I’m (hopefully) on the tail end of about a solid month where I’ve just been overcommitted and really haven’t had much unplanned time available to myself. With trips and other commitments, I’ve just felt like I’m drowning a bit and don’t have time to just breath.
And it occurred to me that I should really be spending and planning my time just like I would with money. If I spend it all ahead of time, I’ll feel like I don’t have any.
Instead, I should only commit a smaller percentage and, then I’ll feel like I have all the time in the world to dedicate to whatever I want.
It’s been established in the past that I tend to value freedom over almost everything else. And one way you can rob yourself of freedom is by over-committing. Flexibility is freedom, and if all of your time is already planned, you have no flexibility.
This also means that if, for example, things come up in work that require way more time, you’re in trouble. You can’t simply give it a little more time until they calm down. Instead you just sort of suffer all the time.
And that’s basically what has happened. I’ve been over-committed and we’ve had a bunch of projects overlap simultaneously. And I’ve just been insanely stressed out.
I think it’s had a seriously negative impact on my mood and well-being. It’s just one of the contributing factors at the moment, but it’s still been pretty impactful.
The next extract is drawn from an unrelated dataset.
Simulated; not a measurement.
{"what": "The passage of one Ag atom through graphene with a six-atom hole (one ring) whose 6 rim atoms are replaced by N.", "series": ["Metals through graphene with a six-atom hole (one ring) whose 6 rim atoms are replaced by N (the metal changes)", "Ag through openings in graphene (the opening changes)"], "method": "Plane-wave PAW DFT in our DFT code, with a smooth cutoff about 510 eV, Gaussian smearing of 0.05 eV, a dipole correction and a search for lower electronic states at each minimum and top. Structures, and every value that names no other method, are from r²SCAN+rVV10 on a shifted 2×2 k-mesh, at its own lattice constant. The values of HSE06+rVV10, rev-vdW-DF2, RPBE are single points at those structures, and not their own minima or saddles. HSE06's rVV10 has our DFT code's own fitted damping. RPBE has no dispersion. Each value under energies includes the change that r²SCAN+rVV10 gave on a shifted 4×4 k-mesh. The periodic cell is neutral, with one guest, and the sheet free-standing, with no substrate, metal film or field. Energies are static, with no zero-point or thermal terms, and with collinear spin and no spin–orbit coupling.", "search": "The learned potential PET-MAD-S 1.6 proposed the structures: it dropped the atom on up to ten spots of each face (or of one, where they're alike) and put it at 16 random places in the sheet, all within 3.4 Å of the defect's middle. The minima and tops given here were then relaxed in r²SCAN+rVV10, with every atom free and the cell fixed, the tops by a climbing elastic band. The atom was also dropped into the widest channel in r²SCAN+rVV10 itself. The path is the lowest over all those hops, which may be joined through copies by symmetry. Hops that looked far lower than the highest weren't climbed. No path was tried on which the atom stays behind in place of one of the sheet's, so a lower route may exist.", "lab_check": "The barriers are unchecked, as we found no measured one for a metal's passage through a known opening. Against related measurements, mostly on supported sheets or bulk crystals, r²SCAN+rVV10 missed two of our marks. Taking a top under the free atom's energy plus 0.3 eV as passable, it gave 4 of 5 reported outcomes (3 of them inferred with DFT's help), but not the only one that was blocked, Au at bilayer silica. For K on graphene it gave a binding 46% (0.46 eV) stronger, and a height just over 7% lower, than those on graphite, against marks of 25% and 7%. It met our marks on 6 bond lengths in graphene's holes (1.2% off on average; 4 are EXAFS fits of N-doped carbon powders) and on adatoms' sites and magnetism (5 of 6 right, but not Co's site).", "known_errors": "The search can miss a lower path or minimum. A second one, with other random starts and twice the effort, moved 5 of 58 random cases' barriers by over 0.1 eV: one down by 0.4 eV (53%), and four up by 8 to 14%. Another learned potential led DFT to a barrier over 0.1 eV lower in 2 of 27 (by 4 to 5%), and to such a deeper minimum in 1 of 28 (by 7% of its binding). Cells about twice as large moved 10 barriers by 0.05 eV on average (1.5% of their mean, but 45% of the smallest), and their binding energies by up to 7%, though the cases that depend most on the k-mesh weren't among them. In 4 cases VASP, on the same structures, differed by up to 0.02 eV in the barrier (at most 8%) and up to 0.13 eV in the binding energy (29% of that one).", "definitions": "A minimum counts if the guest has pulled none of the sheet's atoms from its place and lies within 4.2 Å of the defect's axis, or else only where no other was found. A landing is the lowest such one that an atom dropped from that side relaxed into, which can lie within the sheet, or at which the proposed paths stopped at over 0.5 Å from the middle on that side, if the way from there has the same top. A barrier is the path's top over that landing, so it leaves out the energy to get away again afterwards. The binding energy is the free atom's and the empty sheet's, less that of the deepest minimum that counts, which needn't lie on the path. A height is over the sheet's middle plane, as that lies about the atom. The solid metal is fcc Ag.", "empty_sheet": {"cell": "C60N6", "unstrained_lattice_constant_A": 2.455, "faces_are_alike": true, "widest_straight_channel_radius_to_the_nuclei_A": 2.84, "buckling_A": 0.01, "cell_moment_muB": {"r²SCAN+rVV10": 0.0, "HSE06+rVV10": 0.0, "rev-vdW-DF2": 0.0, "RPBE": 0.0}, "work_function_of_the_upper_face_eV": 4.77, "about": "This is the lowest form that was found from starts near the plain cut. One whose atoms have hopped to other sites could be lower.", "largest_move_as_the_opening_relaxed_A": 0.07}, "free_atom_moment_muB": {"r²SCAN+rVV10": 1.0, "HSE06+rVV10": 1.0, "rev-vdW-DF2": 1.0, "RPBE": 1.0}, "outcome": "From above the atom relaxes as far as it does from below, so no barrier was found on the way in. What holds it back is the depth of its minimum. In r²SCAN+rVV10 the opening holds the atom 3.0 eV more tightly than the perfect sheet does, so getting away costs more than passing.", "energies": {"barrier_from_above_eV": {"r²SCAN+rVV10": 0.0}, "binding_energy_eV": {"r²SCAN+rVV10": 3.29, "HSE06+rVV10": 3.04, "rev-vdW-DF2": 2.96, "RPBE": 2.36}, "deepest_minimum_over_the_solid_metal_eV": {"r²SCAN+rVV10": -0.13}, "deepest_minimum_over_an_adatom_on_the_perfect_sheet_eV": {"r²SCAN+rVV10": -3.01, "HSE06+rVV10": -2.86, "rev-vdW-DF2": -2.8, "RPBE": -2.6}}, "agreement": {"binding_energy": "The 4 functionals span 0.93 eV (28% of r²SCAN+rVV10's value), and agree on the sign."}, "landing_from_above": {"height_A": -0.0, "nearest_neighbours_A": {"N": [2.52, 2.54]}, "guest_hirshfeld_moment_muB": 0.0, "guest_bader_charge_e": 0.69, "largest_move_of_a_sheet_atom_A": 0.02, "cell_moment_muB": {"r²SCAN+rVV10": 0.0, "HSE06+rVV10": 0.0, "rev-vdW-DF2": 0.0, "RPBE": 0.0}, "work_function_of_the_upper_face_eV": 3.99}, "structures": {"about": "Cartesian positions in Å, from r²SCAN+rVV10, of the guest and of 24 of the sheet's atoms about its way.", "cell": [[14.728, 0.0, 0.0], [-7.364, 12.755, 0.0], [0.0, 0.0, 14.0]], "empty": ["C -1.16 3.50 0.00", "N 0.00 2.84 0.00", "C -1.22 4.94 0.00", "C 2.45 -2.76 0.00", "N 2.46 -1.42 0.00", "N 2.46 1.42 -0.01", "C 3.62 0.74 -0.01", "C 1.16 3.50 -0.01", "C 2.45 2.76 -0.01", "C 1.22 4.94 0.00", "C 3.62 -0.74 -0.01", "C 4.89 -1.41 -0.01", "C 4.89 1.41 -0.01", "C 3.67 3.53 -0.01", "C -3.62 0.74 0.01", "C -2.45 -2.76 0.01", "C -1.16 -3.50 0.01", "C -3.62 -0.74 0.01", "N -2.46 -1.42 0.01", "N -2.46 1.42 0.00", "C -3.66 3.53 0.00", "C -2.45 2.76 0.00", "N 0.00 -2.84 0.00", "C 1.16 -3.50 0.00"], "landing_from_above": ["Ag 0.16 0.32 0.00", "C -1.17 3.50 0.00", "N 0.00 2.83 0.00", "C -1.22 4.93 0.00", "C 2.44 -2.76 0.00", "N 2.45 -1.41 0.00", "N 2.45 1.42 0.00", "C 3.61 0.74 0.00", "C 1.17 3.51 0.00", "C 2.45 2.77 0.00", "C 1.22 4.93 0.00", "C 3.61 -0.74 0.00", "C 4.88 -1.41 0.00", "C 4.88 1.41 0.00", "C 3.66 3.53 0.00", "C -3.61 0.73 0.00", "C -2.45 -2.76 0.00", "C -1.17 -3.50 0.00", "C -3.61 -0.74 0.00", "N -2.45 -1.42 0.00", "N -2.45 1.41 0.00", "C -3.66 3.53 0.00", "C -2.44 2.76 0.00", "N 0.00 -2.83 0.00", "C 1.16 -3.50 0.00"]}, "run_times": ["relaxation with r²SCAN+rVV10 in our DFT code (2 atoms): 4 s on 8 vCPUs (AMD EPYC).", "starting structures, relaxed by the learned potential PET-MAD-S 1.6 (66 atoms): 56 s on 4 vCPUs (AMD EPYC).", "r²SCAN+rVV10 relaxations in our DFT code, with searches for lower electronic states, 8 runs (66 to 67 atoms): 69 to 466 s each on 16 vCPUs (AMD EPYC).", "a search for resting places and paths, by the learned potential PET-MAD-S 1.6 (67 atoms): 144 s on 8 vCPUs (AMD EPYC).", "single points in our DFT code, with searches for lower electronic states, by r²SCAN+rVV10, rev-vdW-DF2, RPBE, 3 runs (1 to 67 atoms): 39 to 438 s each on 16 vCPUs (AMD EPYC).", "HSE06+rVV10 single point in our DFT code, started from r²SCAN+rVV10's, with searches for lower electronic states (67 atoms): 31 s on one H100.", "HSE06+rVV10 single point in our DFT code, started from r²SCAN+rVV10's, with searches for lower electronic states, 2 runs (1 to 66 atoms): 16 to 32 s each on one H200.", "r²SCAN+rVV10 relaxation of the solid metal in our DFT code (1 atoms): 7 s on 8 vCPUs (AMD EPYC)."]}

If I had more time, I would be fine. But I’ve been too committed.
I actually told a friend yesterday that I couldn’t meet them like we had planned. It was going to require a lot of driving and time, and at that moment I just felt like I couldn’t possibly handle it. I felt like I would explode from the stress.
In the end, I didn’t even fully cancel, I just had the friend come to me instead. And that small change actually relieved a huge amount of stress. It wasn’t even huge: just gaining a little bit of extra time made me feel so much better.
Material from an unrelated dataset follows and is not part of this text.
their phase. The largest gain was 0.00 J/m², or 0% of their mean surface energy. One-shot gaps are wider than self-consistent ones by 10% in TiO2, 33% in CeO2, and within 5% of them in our other compounds that had both."], "members": [{"member": "2 layers", "note": "A film that fails our marks for this phase is 1.29 J/m² lower in r²SCAN+rVV10. Any faces with which it leaves its phase are passed over, so its faces needn't be those that it has at other thicknesses.", "r²SCAN+rVV10": 3.64, "one-shot HSE06": 4.78, "HSE06": 4.69}, {"member": "3 layers", "note": "A film that fails our marks for this phase is 0.44 J/m² lower in r²SCAN+rVV10. Any faces with which it leaves its phase are passed over, so its faces needn't be those that it has at other thicknesses.", "r²SCAN+rVV10": 4.07, "one-shot HSE06": 5.27, "HSE06": 5.16}, {"member": "4 layers", "note": "It has left its phase, as it was cut.", "r²SCAN+rVV10": 4.33, "one-shot HSE06": 5.6, "HSE06": 5.47}, {"member": "5 layers", "note": "A film that fails our marks for this phase is 0.36 J/m² lower in r²SCAN+rVV10. Any faces with which it leaves its phase are passed over, so its faces needn't be those that it has at other thicknesses.", "r²SCAN+rVV10": 3.71, "one-shot HSE06": 4.95, "HSE06": 4.83}, {"member": "6 layers", "r²SCAN+rVV10": 4.12, "one-shot HSE06": 5.33, "HSE06": 5.24}, {"member": "7 layers", "r²SCAN+rVV10": 4.08, "one-shot HSE06": 5.29, "HSE06": 5.2}, {"member": "8 layers", "r²SCAN+rVV10": 4.05, "one-shot HSE06": 5.25, "HSE06": 5.16}, {"member": "12 layers", "r²SCAN+rVV10": 4.03, "one-shot HSE06": 5.23}], "agreement": {"margin": 0.05, "all methods": {"on_each_member's_sign": {"agree": 8, "disagree": 0}, "on_each_pair's_order": {"agree": 20, "disagree": 0, "too_close_to_tell": 8}}, "one-shot HSE06 against r²SCAN+rVV10": {"on_each_member's_sign": {"agree": 8, "disagree": 0}, "on_each_pair's_order": {"agree": 20, "disagree": 0, "too_close_to_tell": 8}, "mean_difference": 1.21, "mean_absolute_difference_as_percent_of_the_mean_size": 30.2, "mean_absolute_difference_in_changes_between_members_as_percent_of_their_mean_size": 16.3}, "HSE06 against r²SCAN+rVV10": {"on_each_member's_sign": {"agree": 7, "disagree": 0}, "on_each_pair's_order": {"agree": 16, "disagree": 0, "too_close_to_tell": 5}, "mean_difference": 1.11, "mean_absolute_difference_as_percent_of_the_mean_size": 27.7, "mean_absolute_difference_in_changes_between_members_as_percent_of_their_mean_size": 11.6}}}, {"quantity": "the crystal's ionisation energy through the film's faces, as their mean, in eV", "methods_and_checks": ["Single points, in VASP unless another code is named, on r²SCAN+rVV10 structures that the learned potential PET-MAD searched, at 0 K with static nuclei. One-shot HSE06 is HSE06's energy and levels on r²SCAN+rVV10's orbitals, without self-consistency. The crystals' ionisation energies in HSE06, one-shot or self-consistent, against 9 from photoemission on oxides and GaN: 7% off on average (our mark is 10%), and 3 are too large in size; the changes between them are 71% off (mark 50%), and 24 of 27 go the right way. This missed our marks. A search with twice the effort, from another seed, found a lower form, by over 0.02 J/m², in 0 of 39 bare films that keep their phase. The largest gain was 0.00 J/m², or 0% of their mean surface energy. One-shot gaps are wider than self-consistent ones by 10% in TiO2, 33% in CeO2, and within 5% of them in our other compounds that had both."], "members": [{"member": "2 layers", "note": "A film that fails our marks for this phase is 1.29 J/m² lower in r²SCAN+rVV10. Any faces with which it leaves its phase are passed over, so its faces needn't be those that it has at other thicknesses.", "r²SCAN+rVV10": 7.58, "one-shot HSE06": 8.33, "HSE06": 8.34}, {"member": "3 layers", "note": "A film that fails our marks for this phase is 0.44 J/m² lower in r²SCAN+rVV10. Any faces with which it leaves its phase are passed over, so its faces needn't be those that it has at other thicknesses.", "r²SCAN+rVV10": 7.69, "one-shot HSE06": 8.42, "HSE06": 8.42}, {"member": "4 layers", "note": "It has left its phase, as it was cut."}, {"member": "5 layers", "note": "A film that fails our marks for this phase is 0.36 J/m² lower in r²SCAN+rVV10. Any faces with which it leaves its phase are passed over, so its faces needn't be those that it has at other thicknesses.", "r²SCAN+rVV10": 8.07, "one-shot HSE06": 8.8, "HSE06": 8.82}, {"member": "6 layers", "r²SCAN+rVV10": 8.16, "one-shot HSE06": 8.89, "HSE06": 8.91}, {"member": "7 layers", "r²SCAN+rVV10": 8.17, "one-shot HSE06": 8.9, "HSE06": 8.91}, {"member": "8 layers", "r²SCAN+rVV10": 8.15, "one-shot HSE06": 8.89, "HSE06":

So even a small amount of gained, unplanned time can have a huge impact.
I hope I learn going forward to always leave plenty of time free. I’ll feel much more relaxed and “rich” in my life.
After all, it’s one thing to be rich with money. But it’s considerably harder, in my opinion, to be rich in time. Almost nobody is. I’ve noted here in the past that we tend to just fill our schedules up until there’s no more time, and then we struggle. Come to think of it, that’s exactly what people do with their money, too.
In the end, they actually are somewhat interchangeable, and they should be seen as such.
I want to be rich financially (not necessarily a lot of money, but having the financial freedom to do the things I want and retire when I want), but also rich with time. And right now I’m failing that second metric.
It’s just something I need to be cognizant of and work on going forward. Because I think what I’m experiencing right now is quite bad for me.